Leaders from some 50 countries and organizations, including 12 Arab nations, are meeting in Annapolis, Maryland, today to begin negotiations for a peace agreement in the Middle East. News reports tell of " restrained optimism" that the event could lead to a Palestinian state.
The op-ed page of The Washington Post tells the rest of the story. Columnist Richard Cohen has a poignant column on the reality of human stories with conflicting narratives. He cites a new HBO documentary, To Die in Jerusalem, the story of a March 2002 suicide bombing in which a young Palestinian blew herself up in Jerusalem supermarket, killing a young Israeli woman. The film tells the story of the unsuccessful attempt by the mothers of the two women to talk with each other. Cohen writes that the reality of the Middle East is in the story of these two mothers:
The deaths of their daughters do not unite them. They talk past each other. They are virtual neighbors, but the distance between them is huge - roadblocks and checkpoints and mentalities ossified by 100 years of bloodshed. One mother is obsessed with the Israeli occupation. The other is preoccupied with terrorism. One is right. The other is right.
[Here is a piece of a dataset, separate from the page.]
DFT results

Crystal & Space group & Case & Theory & Remark & Cell volume per atom [A^3/atom] \\
\hline
intermetallic RhNiAl$_{2}$ & P4/mmm & at 4.5 GPa & GGA-PBE & - & 12.5 \\
intermetallic PdCo & P$\bar{3}$m1 & - & SevenNet-0 (machine-learned potential) & not the ground state & 13.6 \\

Israel must relent. That's for sure. The Palestinians must forswear terrorism. That's for sure, too. The occupation has to end. Suicide bombings have to end. A Palestinian state has to be created. Gaza cannot remain a terrorist base. The West Bank cannot become a terrorist base. It's all so sensible. It's all so logical. But, really, down where it counts, the mothers of two dead daughters cannot even talk to each other.
Until the leaders of both Israel and Palestine understand both of these narratives and can negotiate a common narrative, the tragedies will continue. I pray this Annapolis conference will at long last begin that process.